Exercise goal
Every line of the material below that contains the string "geometry" must appear in the answer.
________________
Calculated properties

When antiperovskite La3InN (Pm-3m) is calculated with PET-OMat-S (machine-learned potential), the ΔEf is -0.9 eV per atom.
We ran PBEsol on ordered SnS0.5Se0.5 (#166) and found that its minimum optical phonon frequency ω_min at the Γ point (imaginary modes negative) is 34.00 cm^-1.
We ran PBEsol on MnFePdNi5 (#123) (+1.6% (100) biaxial strain, out-of-plane dimension fixed) and found that its mean NN distance is 2.485 Å, its shortest Mn–neighbor distance in the first coordination shell is 2.552 Å and its maximum distance from Mn to its first-shell neighbors is 2.635 Å.
We ran r2SCAN on a two-dimensional crystal of Sb2STe2 (isotropic in-plane strain of -1.2%) and found that its mean NN distance is 2.684 Å, its vertical distance between the top and bottom atoms is 7.518 Å, its shortest S–neighbor distance in the first coordination shell is 2.451 Å and its maximum distance from S to its first-shell neighbors is 2.451 Å.
We ran PBE on ordered HgS0.5Te0.375Se0.125 (#156) and found that its theoretical density is 7.318 g/cm³, its mean NN distance is 2.656 Å, its lattice constant a is 8.883 Å, its unit cell dimension c is 7.288 Å and its average distance from the Hg site to its 4 nearest neighbors is 2.728 Å.
When ordered Hf0.5Zr0.5W0.5Mo1.5 (#160) is calculated with r2SCAN (remark: doubtful: it includes the strain energy of another functional's geometry), the ΔEf is -0.1 eV per atom.
We ran r2SCAN on ReMoWS9 (#156) and found that its ΔEf is 0.0 eV per atom.
We ran GFN1-xTB (tight binding) on PbSi4CGe4 (R3m) and found that its mean atomic volume is 22 Å3/atom.
In experiments on Au (P63/mmc), the volume is 17.77 Å³/atom (diffraction). We ran PET-OMat-S (machine-learned potential) on hcp Au (P63/mmc) and found that its mean atomic volume is 18 Å3/atom.
We ran PBE on ordered Hf0.5Zr0.5SiO4 (#119) (+2.4% uniaxial strain parallel to [100]) and found that its energy relative to the unstrained structure is 6.069 meV atom⁻¹ and its tension-positive uniaxial stress is 7.391 GPa.
When LaLuAl2O6 (#155) (+3% biaxial strain parallel to (0001)) is calculated with PET-OMAD-S (machine-learned potential), the energy relative to the unstrained structure is 25.60 meV atom⁻¹ and the average in-plane stress (σxx + σyy)/2 (tensile > 0) is 11.87 GPa.
Experiment gives Ti (Im-3m) at ambient pressure a volume of 17.68 Å³/atom (298 K, diffraction). When beta-Ti (external pressure of 10 GPa) is calculated with GFN1-xTB (tight binding), the mean atomic volume is 17 Å3/atom.
Measurements on NaPb3 (Pm-3m) find a volume of 28.93 Å³/atom (diffraction). When L12 NaPb3 is calculated with PBE, the mean atomic volume is 30 Å3/atom.
We ran PBEsol on CuPTe2 (#166) (remark: doubtful) and found that its Fermi-surface average of vF is 9.118 10⁵ m/s.
We ran rSCAN on ScTiAl2O6 (#164) (remark: doubtful: it includes the strain energy of another functional's geometry) and found that its ΔEf is -3.4 eV per atom.
We ran LDA on Cs3NbO8 (#121) (remark: doubtful: it includes the strain energy of another functional's geometry) and found that its ΔEf is -1.7 eV per atom.
When K2TeOF4 (#63) is calculated with r2SCAN, the electron effective mass m* is 1.60 m₀.
We ran RPBE on GaVC2 (#156) ([0001] axis strained by +4.5%, remaining dimensions unchanged) (remark: doubtful) and found that its DOS near EF (about ±0.2 eV) is 0.264 states/eV per atom.
We ran PBE on ordered PbZr0.5Hf0.5O3 (#99) and found that its mh* (harmonic average over directions) is 0.626 m₀.
We ran PBE on NaLaHf2O6 (I-42m) and found that its ΔEf is -3.2 eV per atom.
When 1T-WTe2 is calculated with LDA, the Fermi-level density of states is 0.345 states/eV per atom and the Fermi-surface average of vF is 3.451 10⁵ m/s.
We ran HSE06@PBE on a two-dimensional crystal of Ge4NH4I and found that its calculated band-gap energy is 2.0 eV.
We ran r2SCAN on In5GaAs6 (#8) (+2.4% biaxial strain parallel to (001)) and found that its mean atomic volume is 28 Å3/atom.
We ran PET-MAD-S 1.6 (machine-learned potential) on OsRuAs4 (#10) and found that its compression modulus is 154 GPa.
We ran PET-MAD-S 1.6 (machine-learned potential) on CoNi2Si6 (Immm) and found that its mean atomic volume is 13 Å3/atom.
We ran vdW-DF-cx on Sn5SbAs6 (Cm) (+1% biaxial strain in the (100) plane) and found that its DOS near EF (about ±0.4 eV) is 0.398 states/eV per atom.
When Nb3Mo3Co7 (#160) (-2% uniaxial strain parallel to [0001]) is calculated with LDA, the DOS near EF (about ±0.4 eV) is 1.157 states/eV per atom, the energy relative to the unstrained structure is 7.298 meV atom⁻¹ and the tension-positive uniaxial stress is -9.258 GPa.
When Pb2ZrFeO6 (#225) is calculated with SevenNet-l3i5 (machine-learned potential), the mean atomic volume is 13 Å3/atom.
In the lab, MgS (Fm-3m) shows a highest zone-centre phonon of 240 cm⁻¹ (infrared spectroscopy). When B3 MgS is calculated with r2SCAN (remark: without LO-TO splitting), the top zone-centre optical mode is 337 cm^-1.
When Sn3SiGe5C9 (#157) (+2% (0001) biaxial strain, out-of-plane dimension fixed) is calculated with GLLB-SC, the electron effective mass m* is 0.34 m₀.
We ran LDA on C14 Laves phase TiFe2 (P63/mmc) (-2.4% biaxial strain in the (0001) plane, other dimensions held) and found that its mean NN distance is 2.349 Å, its shortest Ti–neighbor distance in the first coordination shell is 2.632 Å and its maximum distance from Ti to its first-shell neighbors is 2.774 Å.
When A-La2O3 (-3% (0001) biaxial strain, out-of-plane dimension fixed) is calculated with PBEsol, the average in-plane stress (σxx + σyy)/2 (tensile > 0) is -12.21 GPa.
________________
Task solution
When ordered Hf0.5Zr0.5W0.5Mo1.5 (#160) is calculated with r2SCAN (remark: doubtful: it includes the strain energy of another functional's geometry), the ΔEf is -0.1 eV per atom.
We ran rSCAN on ScTiAl2O6 (#164) (remark: doubtful: it includes the strain energy of another functional's geometry) and found that its ΔEf is -3.4 eV per atom.
We ran LDA on Cs3NbO8 (#121) (remark: doubtful: it includes the strain energy of another functional's geometry) and found that its ΔEf is -1.7 eV per atom.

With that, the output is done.